→ What you should do
Below are some records. Say how many of their lines contain the string "potential", and give nothing but the number.
[Provided material — start]
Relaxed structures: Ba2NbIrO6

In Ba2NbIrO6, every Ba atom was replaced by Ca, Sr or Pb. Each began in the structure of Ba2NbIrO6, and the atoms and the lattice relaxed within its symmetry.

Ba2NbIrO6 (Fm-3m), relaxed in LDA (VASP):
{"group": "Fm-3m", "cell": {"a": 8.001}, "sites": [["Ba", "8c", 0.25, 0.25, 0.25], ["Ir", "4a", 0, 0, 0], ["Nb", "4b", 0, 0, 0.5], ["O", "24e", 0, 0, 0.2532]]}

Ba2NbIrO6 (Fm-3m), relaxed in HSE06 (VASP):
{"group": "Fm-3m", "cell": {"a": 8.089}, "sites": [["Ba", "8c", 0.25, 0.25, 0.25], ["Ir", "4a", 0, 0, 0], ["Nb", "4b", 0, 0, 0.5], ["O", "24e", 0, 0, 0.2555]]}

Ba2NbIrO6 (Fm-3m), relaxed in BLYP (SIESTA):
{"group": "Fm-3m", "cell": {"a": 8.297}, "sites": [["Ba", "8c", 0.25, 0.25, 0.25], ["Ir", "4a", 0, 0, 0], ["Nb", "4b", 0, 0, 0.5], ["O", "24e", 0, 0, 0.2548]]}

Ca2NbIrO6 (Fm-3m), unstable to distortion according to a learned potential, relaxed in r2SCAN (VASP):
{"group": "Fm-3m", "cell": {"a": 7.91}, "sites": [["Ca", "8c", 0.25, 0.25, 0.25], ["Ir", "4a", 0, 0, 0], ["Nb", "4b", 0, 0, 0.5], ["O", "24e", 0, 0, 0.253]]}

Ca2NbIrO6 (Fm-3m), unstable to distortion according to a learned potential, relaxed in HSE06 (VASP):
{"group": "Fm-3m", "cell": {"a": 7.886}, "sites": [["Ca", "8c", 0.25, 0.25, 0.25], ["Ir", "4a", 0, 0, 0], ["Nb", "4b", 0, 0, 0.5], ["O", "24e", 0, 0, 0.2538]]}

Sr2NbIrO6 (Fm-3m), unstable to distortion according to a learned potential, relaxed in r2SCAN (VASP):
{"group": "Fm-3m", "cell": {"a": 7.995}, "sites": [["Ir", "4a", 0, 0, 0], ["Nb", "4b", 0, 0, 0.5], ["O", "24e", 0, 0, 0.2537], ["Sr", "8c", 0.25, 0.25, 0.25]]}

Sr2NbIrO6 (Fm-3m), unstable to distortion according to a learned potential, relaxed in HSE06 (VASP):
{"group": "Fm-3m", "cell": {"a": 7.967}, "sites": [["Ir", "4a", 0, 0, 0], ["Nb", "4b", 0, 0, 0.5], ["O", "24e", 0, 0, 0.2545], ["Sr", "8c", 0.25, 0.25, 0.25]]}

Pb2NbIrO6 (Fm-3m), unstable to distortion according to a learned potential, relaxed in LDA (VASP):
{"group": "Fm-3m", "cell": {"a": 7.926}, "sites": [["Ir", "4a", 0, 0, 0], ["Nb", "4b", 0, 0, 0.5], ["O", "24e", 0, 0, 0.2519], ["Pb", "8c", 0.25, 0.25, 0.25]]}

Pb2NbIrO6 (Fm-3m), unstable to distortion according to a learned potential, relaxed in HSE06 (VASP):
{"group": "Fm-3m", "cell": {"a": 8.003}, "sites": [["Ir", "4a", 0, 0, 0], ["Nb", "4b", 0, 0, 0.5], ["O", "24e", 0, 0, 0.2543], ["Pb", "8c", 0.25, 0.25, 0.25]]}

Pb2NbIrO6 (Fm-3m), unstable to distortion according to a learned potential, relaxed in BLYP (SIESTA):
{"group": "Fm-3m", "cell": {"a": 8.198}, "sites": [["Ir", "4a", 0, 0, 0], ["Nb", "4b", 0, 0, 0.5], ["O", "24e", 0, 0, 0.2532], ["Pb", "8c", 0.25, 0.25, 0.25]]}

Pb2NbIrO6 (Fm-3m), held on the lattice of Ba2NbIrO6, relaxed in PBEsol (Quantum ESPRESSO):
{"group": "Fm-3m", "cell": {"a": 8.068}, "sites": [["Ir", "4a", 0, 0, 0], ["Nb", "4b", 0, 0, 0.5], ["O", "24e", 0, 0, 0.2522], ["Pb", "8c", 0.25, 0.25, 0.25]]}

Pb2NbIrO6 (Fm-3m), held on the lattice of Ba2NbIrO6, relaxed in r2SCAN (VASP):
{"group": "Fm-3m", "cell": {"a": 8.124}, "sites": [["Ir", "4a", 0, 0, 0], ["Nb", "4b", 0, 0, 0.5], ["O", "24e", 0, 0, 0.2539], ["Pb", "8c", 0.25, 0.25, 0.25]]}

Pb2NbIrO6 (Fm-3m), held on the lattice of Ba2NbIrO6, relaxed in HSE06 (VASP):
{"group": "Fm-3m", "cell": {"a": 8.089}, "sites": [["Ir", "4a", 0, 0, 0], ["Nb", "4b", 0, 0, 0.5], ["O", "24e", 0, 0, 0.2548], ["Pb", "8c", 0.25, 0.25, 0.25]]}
[Provided material — finish]
→ Response area
7